A citizens group that formed to oppose the Montanore Mine will disband at the end of this month, according to a press release from the group’s co-founder.

Lynne Haley, a resident of Lincoln County who co-founded Alternative One with her husband, Sam Haley Rose, noted that the group has “fulfilled its mission of informing the public” about the environmental impacts of the Montanore Mine project. Rose actually referred to the proposed mine as “environmentally disastrous.”

Alternative One’s website, alternativeone.org, was scheduled to shut down April 30. For the past two years, it was administered by Haley.

“Alternative One helped to expose the environmental impacts that such a project would have on the Cabinet Mountain Wilderness and the Kootenai National Forest,” Haley stated in the press release, noting that it “helped give a voice to the many Lincoln County residents who oppose the project.”

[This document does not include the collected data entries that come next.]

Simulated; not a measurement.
{"formula": "RhPtZnAl", "space_group": "P4mm", "property": "electric field gradients and quadrupole couplings", "method": {"name": "r²SCAN", "program": "our DFT code", "known_error": "In our tests on 74 crystals, 83 quadrupole couplings of various elements lay typically 10% from the measured ones, and within 25% four times in five, though small ones can be far off."}, "notes": ["The gradients are for atoms at rest. Vzz is the tensor's principal value of largest size. A coupling is the size of eQVzz/h, for the isotope's tabulated quadrupole moment Q (Stone, IAEA, INDC(NDS)-0833, 2021). The gradients are calculated with harder PAW data than usual, which can change the gradients at elements other than Pt by about a tenth.", "Spin–orbit coupling is left out, which can move the gradients at and beside Pt. In our tests it moved some heavy elements' by next to nothing, and Bi's in Bi₂Se₃ by over half.", "The gradient at Pt is what is left of large parts that cancel. In our repeats of gradients over 0.3 × 10²¹ V/m² that passed our other checks, our DFT code's and VASP's sizes differed by over a quarter at 3 of 36 sites of Pd and 12 of 55 of Pt."], "caution": "Some of these results are doubtful; see the notes after them.", "structure": {"cell": {"a": 3.044, "c": 5.908}, "sites": [["Rh", "1a", 0, 0, 0], ["Pt", "1a", 0, 0, 0.4891], ["Zn", "1b", 0.5, 0.5, 0.7514], ["Al", "1b", 0.5, 0.5, 0.2355]], "relaxed_in": "r²SCAN", "starting_structure": "a calculated one from the Alexandria database"}, "values": {"sites": {"Rh": {"Vzz_1e21_V_per_m2": 0.53, "asymmetry": 0.0}, "Zn": {"Vzz_1e21_V_per_m2": 0.46, "asymmetry": 0.0, "isotope": "67Zn", "quadrupole_coupling_size_MHz": 1.36, "highest_NQR_line_MHz": 0.407}, "Al": {"Vzz_1e21_V_per_m2": 0.2, "asymmetry": 0.0, "isotope": "27Al", "quadrupole_coupling_size_MHz": 0.721, "highest_NQR_line_MHz": 0.216}}}, "ground_state": {"method": "r²SCAN", "program": "our DFT code", "energy_above_hull_meV_per_atom": 36, "magnetic_order": "none"}, "notes_on_the_results": {"notes": ["By Löwdin's projections, Pt's d orbitals hold 9.19 electrons, and dxy + dx²−y² − (dxz + dyz)/2 − dz² is +0.02, with z along the axis of Vzz. These counts move charge from anions to cations, so they compare only between sites with like neighbours, and to about 0.03 electron. A positive imbalance makes Vzz more positive, but uneven p orbitals, which aren't counted, often outweigh it.", "At Rh, Zn and Al, a coarser mesh of k-points may change the gradient by up to a quarter, or by 0.04 × 10²¹ V/m² where it is small."]}, "run_times": {"this_property": ["Our DFT code, r²SCAN single point with electric field gradients (4 atoms, 17,576 k-points, 800 eV cutoff): 66 s on 16 vCPUs (AMD EPYC).", "Our DFT code, r²SCAN single point with electric field gradients (4 atoms, 7,056 k-points, 800 eV cutoff): 95 s on 4 vCPUs (AMD EPYC).", "Our DFT code, r²SCAN single point (4 atoms, 3,872 k-points): 29 s on 4 vCPUs (AMD EPYC).", "Together these used 26 vCPU-minutes."]}}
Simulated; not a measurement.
{"formula": "DyLuCu2O2Se2", "space_group": "P4mm", "property": "band gap", "method": {"name": "HSE06, without phonons or spin–orbit coupling", "program": "our DFT code", "known_error": "In our tests on 80 compounds of Cu or Ag, HSE06 missed the measured gap by 0.35 eV on average, and was usually too narrow."}, "notes": ["Real 4f levels can lie within the gap, and absorb light below it.", "The remaining notes are on the crystal's structure and ground state.", "Dy is calculated as trivalent, with its 4f electrons held in the core, so their moment and levels are left out. Its PAW file is pslibrary's, regenerated with an added f projector that was set by agreement with VASP."], "structure": {"cell": {"a": 3.831, "c": 8.732}, "sites": [["Dy", "1a", 0, 0, 0], ["Lu", "1b", 0.5, 0.5, 0.2531], ["Cu", "2c", 0.5, 0, 0.6273], ["O", "2c", 0.5, 0, 0.131], ["Se", "1a", 0, 0, 0.4437], ["Se", "1b", 0.5, 0.5, 0.8124]], "relaxed_in": "r²SCAN", "starting_structure": "a calculated one from the Open Quantum Materials Database"}, "values": {"band_gap_eV": 2.28, "gap_type": "direct", "valence_top_at": "Γ", "conduction_bottom_at": "Γ", "least_direct_gap_eV": 2.28}, "ground_state": {"method": "r²SCAN", "program": "our DFT code", "energy_above_hull_meV_per_atom": 25, "band_gap_eV": 1.62, "magnetic_order_without_4f_moments": "none"}, "run_times": {"this_property": ["Our DFT code, HSE06 single point with band energies (8 atoms, 72 k-points, bands at 2 k-points): 46 s on 16 vCPUs (Intel Xeon)."]}}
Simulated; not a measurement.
{"formula": "Rb2KTlF6", "space_group": "P2_1/c", "property": "Bader charges", "method": {"name": "r²SCAN, with Bader's analysis of the density", "program": "our DFT code", "known_error": "In our tests on over 100 crystals, our DFT code's and VASP's mean charges of an element differed by 0.01 e in the median, and by about 0.3 e at most, in perchlorates, where our DFT code's match a calculation with all the electrons."}, "notes": ["A Bader charge is not an oxidation state: in a salt it's usually smaller, and in an alloy it also counts how the atoms share the space.", "Our own script averages the atoms' charges, and gives any maximum of the density on a bond between two like atoms of a non-metal or metalloid to those atoms.", "The values leave out spin–orbit coupling.", "The remaining notes are on the crystal's structure and ground state.", "The gap of a halide in r²SCAN is typically 25 to 35% too narrow, by our tests."], "caution": "The crystal's structure or ground state is in some doubt; see the notes after the results.", "structure": {"cell": {"a": 6.443, "b": 6.62, "c": 11.196, "beta": 125.05}, "sites": [["Rb", "4e", 0.2364, 0.0467, 0.7494], ["K", "2a", 0, 0, 0], ["Tl", "2d", 0.5, 0, 0.5], ["F", "4e", 0.1881, 0.1872, 0.4589], ["F", "4e", 0.2662, 0.7322, 0.4493], ["F", "4e", 0.3584, 0.0332, 0.2723]], "relaxed_in": "r²SCAN", "starting_structure": "a calculated one from the Alexandria database"}, "values": {"mean_charges_e": {"Rb": 0.91, "K": 0.89, "Tl": 1.91, "F": -0.77}, "mean_basin_volumes_Å3": {"Rb": 27.1, "K": 18.9, "Tl": 15.0, "F": 17.8}}, "ground_state": {"method": "r²SCAN", "program": "our DFT code", "energy_above_hull_meV_per_atom": 0, "magnetic_order": "none"}, "notes_on_the_results": {"notes": ["The remaining notes are on the crystal's structure and ground state.", "Learned potentials relaxed some other structures of this formula and put them higher, and DFT didn't calculate them, so one may still be lower."]}, "run_times": {"this_property": ["Our DFT code, r²SCAN single point with Bader charges (20 atoms, 96 k-points): 15 s on 16 vCPUs (Intel Xeon)."]}}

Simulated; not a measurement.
{"formula": "SrMg2ZnF8", "space_group": "Cmmm", "property": "effective masses", "method": {"name": "r²SCAN without spin–orbit coupling or phonons, as the bare bands' conductivity masses, averaged over each edge's carriers at 300 K", "program": "The DFT code and BoltzTraP2 26.3.1", "known_error": "We have no test on bands as narrow as its holes', whose masses depend strongly on the functional, and whose real carriers often hop as small polarons, while in our tests the electrons' masses of 12 semiconductors were 8% off HSE06's."}, "notes": ["A carrier's mass is the harmonic mean over directions.", "The distance to the next band is the least at one k-point, among the states within 0.1 eV of the edge.", "Coordinates of k are in the reciprocal axes of the conventional cell.", "The remaining notes are on the crystal's structure and ground state.", "The gap of a halide in r²SCAN is typically 25 to 35% too narrow, by our tests."], "values": {"electron_mass_mₑ": 0.55, "electron_masses_by_direction_mₑ": {"along c": 0.54, "along a": 0.55, "along b": 0.57}, "electron_density_of_states_mass_mₑ": 0.55, "effective_density_of_conduction_states_at_300_K_per_cm3": 1e+19, "conduction_bottom_at": "Γ", "distance_to_the_next_conduction_band_eV": 2.78, "hole_mass_mₑ": 6.0, "hole_masses_by_direction_mₑ": {"along c": 4.2, "along a": 4.3, "along b": 36}, "hole_density_of_states_mass_mₑ": 11, "effective_density_of_valence_states_at_300_K_per_cm3": 9.2e+20, "valence_top_at": "zone-boundary point k = (0, 0, 0.5)", "distance_to_the_next_valence_band_eV": 0.01}, "structure": {"cell": {"a": 6.798, "b": 7.033, "c": 6.505}, "sites": [["Sr", "2a", 0, 0, 0], ["Mg", "4l", 0, 0.5, 0.2646], ["Zn", "2d", 0, 0, 0.5], ["F", "4i", 0, 0.3326, 0], ["F", "4j", 0, 0.3049, 0.5], ["F", "8o", 0.2128, 0, 0.2849]], "relaxed_in": "r²SCAN", "starting_structure": "a calculated one from the Alexandria database"}, "ground_state": {"method": "r²SCAN", "program": "dft", "energy_above_hull_meV_per_atom": 92, "magnetic_order": "none"}, "run_times": {"this_property": ["r²SCAN single point with band energies, 2 runs (12 atoms, 72 k-points): 15 s (bands at 75 k-points) and 16 s (bands at 91 k-points) on 4 vCPUs (AMD EPYC).", "r²SCAN single point with band energies, 3 runs (12 atoms, 72 k-points): from 6 s (bands at 320 k-points) to 15 s (bands at 297 k-points) on 16 vCPUs (AMD EPYC), summing to 33 s.", "BoltzTraP2, band interpolation and Boltzmann transport (12 atoms, 5 bands, 423 irreducible k-points): 10 s on 4 vCPUs (AMD EPYC).", "Together these used 12 vCPU-minutes."]}}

For all its negativity on the Montanore Mine project, Environmental Permitting Officer Eric Klepfer said the group really had minimal impact.

“There really hasn’t been anything really accomplished by Alternative One,” Klepfer said. “We’re proceeding with the permitting process. Much of their concerns really had no credence. I almost feel like I don’t want to comment because their claims had no rationale. We’re proceeding with the process with the U.S. Forest Service.”

Alvin Benitz, with the Montanore Positive Action Committee — a group supporting the mine and the permitting process — agreed that Alternative One had little impact, except one.

“I think they may have energized our group,” Benitz said. “But I really don’t think they hurt the project. It’s moving along.”

On its website, Alternative One claims it interpreted “the dense language of documents such as the Draft Environmental Impact Statement and informed the public about little-known facts regarding Montanore’s parent company, MMI.”

Sam Haley Rose, who in stepping to the forefront to oppose the project, revealed his checkered past that included several aliases and check-forging schemes.

Last April, while out on bond, Sam Haley Rose was captured by a bondsman in Boise, Idaho, as he tried to meet an online date at the Cheesecake Factory. 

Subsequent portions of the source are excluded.